MGM’s 1945 big-budget, mismatched relationship drama film Adventure is a disappointing movie with clichés galore and Clark Gable and Greer Garson obliged to say some virtually unspeakable lines in a weak screenplay.
‘Gable’s back and Garson’s got him!’ The public must have been thrilled when MGM announced Clark Gable’s return from the war in his first film for three years and that the studio had teamed him with Greer Garson. But director Victor Fleming’s 1945 big-budget ($3,500,000) mismatched relationship drama film Adventure is a disappointing movie with clichés galore and the stars obliged to say some virtually unspeakable lines in a weak screenplay based on a novel by Clyde Brion Davis. To add further allure and kudos, Fleming had directed Gable in Gone with the Wind.
Gable plays a womanizing hot-headed sailor called Harry Patterson (‘there ain’t a dame I can’t forget in six months’) who clashes with and then marries a sophisticated, cold-blooded librarian named Emily Sears (Garson), and this odd couple finally get their act together when they have a baby.
Garson and Gable were MGM’s biggest stars at the time, but perhaps they do not form a particularly attractive team, and it proved their only film together. Adventure is also too long and drawn-out at 135 minutes, though Joan Blondell, Thomas Mitchell and some of the other actors help.

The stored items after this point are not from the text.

# Learned estimates of DFT results for known or invented materials (not first-principles results)

Task: estimate the ML-DFT (r2SCAN) result for Cu3Ta on amorphous SiO2 (remark: a learned potential made the glass).
Answer: unrelaxed W_sep 0.57 J/m^2

Task: estimate the ML-DFT (r2SCAN) result for PbSn/a-ZrO2, interfacial oxygen 7 nm⁻² (remark: a learned potential made the glass).
Answer: unrelaxed W_sep 2.91 J/m^2

Q: What does ML-DFT (r2SCAN) give for crystalline SiC on amorphous HfO2 (remark: a learned potential made the glass)?
A: The unrelaxed W_sep is 2.85 J/m^2.

Q: What does ML-DFT (r2SCAN) give for Ni3Nb/a-Al2O3 (remark: a learned potential made the glass)?
A: The unrelaxed W_sep is 1.77 J/m^2.

Q: What does ML-DFT (r2SCAN) give for Ba3Lu/a-ZrO2 (remark: a learned potential made the glass)?
A: The unrelaxed W_sep is 3.33 J/m^2.

Task: estimate the ML-DFT (r2SCAN) result for Nb3Mg on amorphous Al2O3 (remark: a learned potential made the glass).
Answer: unrelaxed W_sep 1.95 J/m^2

Q: What does ML-DFT (r2SCAN) give for Ti3Cd on amorphous HfO2 (remark: a learned potential made the glass)?
A: The unrelaxed W_sep is 2.94 J/m^2.

Task: estimate the ML-DFT (r2SCAN) result for crystalline W3TaC4 on amorphous Al2O3 (remark: a learned potential made the glass).
Answer: unrelaxed W_sep 1.25 J/m^2

Task: estimate the ML-DFT (r2SCAN) result for crystalline Be3Nb on amorphous SiO2 (remark: a learned potential made the glass).
Answer: unrelaxed W_sep 2.46 J/m^2

Task: estimate the ML-DFT (r2SCAN) result for crystalline MoTaN2/a-ZrO2, interfacial oxygen 7 nm⁻² (remark: a learned potential made the glass).
Answer: unrelaxed W_sep 4.22 J/m^2

Task: estimate the ML-DFT (r2SCAN) result for CdRe/a-Al2O3 (remark: a learned potential made the glass).
Answer: unrelaxed W_sep 0.62 J/m^2

Task: estimate the ML-DFT (r2SCAN) result for crystalline PtTaN2 on amorphous ZrO2 (remark: a learned potential made the glass).
Answer: unrelaxed W_sep 1.86 J/m^2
# Learned estimates of DFT results for known or invented materials (not first-principles results)

Formula, Symmetry, Method, Poisson's ratio ν
TiV7, R-3m, ML-r²SCAN, 0.381
Na3Br2Cl, Immm, ML-r2SCAN+rVV10, 0.254
CuTa6W5, Immm, ML-r²SCAN, 0.347
SrNiN2Al, Imm2, ML-r²SCAN, 0.288
CaNbSbO6, P-31c, ML-r²SCAN, 0.297
Sc5CuZn4, P4/mmm, ML-r²SCAN, 0.259
Pd4AgAlP, P4/mmm, ML-r²SCAN, 0.362
La6TiP3S2, P-6m2, ML-r2SCAN+rVV10, 0.272
NbRuNi4, C2/m, ML-r²SCAN, 0.320
YSc2Ga4, Immm, ML-r²SCAN, 0.225
CoVSe4, Cm, ML-r2SCAN+rVV10, 0.273
Hf5Sb4, P6_3/mcm, ML-r²SCAN, 0.319
Ra5Y8Mn4O21, I4/m, ML-r2SCAN+U, 0.289
BiCuW2O8, P-1, ML-r²SCAN, 0.284
BaZrCuAs2, I-4m2, ML-r²SCAN, 0.310
Mg6NiAsPd7, Imm2, ML-r²SCAN, 0.370
Ca4GeN4, P-43n, ML-r2SCAN+rVV10, 0.280
Fe4Hf3, I4/mmm, ML-r²SCAN, 0.317
La2Zn3P2Pd9, Fmmm, ML-r²SCAN, 0.364
Ca2Ni2W, C2/c, ML-r²SCAN, 0.305
Ti3Ru2Ca, P4/mmm, ML-r²SCAN, 0.253
La3Cd4Pt4, Immm, ML-r²SCAN, 0.383
NaPrO2, C2/c, ML-r²SCAN, 0.272
NiPdSn, F-43m, ML-r²SCAN, 0.426
Y3U3B13Ir3, P4mm, ML-r²SCAN, 0.210
Eu3Ga2As4, C2/c, ML-r²SCAN, 0.248
Sr6YSc(BO3)6, P2_1/c, ML-r²SCAN, 0.272
Y6Ba2TeS3, C2/m, ML-r²SCAN, 0.257
BaYPt2Ge2, Amm2, ML-r²SCAN, 0.325
Sc2BaZr4, R3m, ML-r²SCAN, 0.277
CaNb6Cr16Ge7C2, I4/mmm, ML-r²SCAN, 0.197
SrPt2In, Pm, ML-r²SCAN, 0.325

Also in the cast are John Qualen, Richard Haydn, Tom Tully, Lina Romay, Philip Merivale, Harry Davenport, Tito Renaldo, Pedro de Cordoba, Martin Garralaga, Dorothy Granger, Elizabeth Russell, Barbara Billingsley (in her film debut), Esther Howard, Florence Auer, Lee Phelps, Eddie Hart, Morris Ankrum, Byron Foulger, Audrey Totter, Rex Ingram, Kay Medford, Stanley Andrews and Bess Flowers.
Adventure is directed by Victor Fleming, runs 135 minutes, is made and released by MGM, is written by Frederick Hazlitt Brennan, Vincent Lawrence, Anthony Veiller and William Wright, is shot in black and white by Joseph Ruttenberg, is produced by Sam Zimbalist, and is scored by Richard Haydn and Herbert Stothart.
Despite its high cost and critical disfavour, it earned a profit of $478,000 for MGM as the number seven box office hit of 1946. Released on 28 December 1945, Adventure earned more than $6 million worldwide.
Gable enlisted in the US Army Air Corps in August 1942 after the death of his wife Carole Lombard in an airplane crash.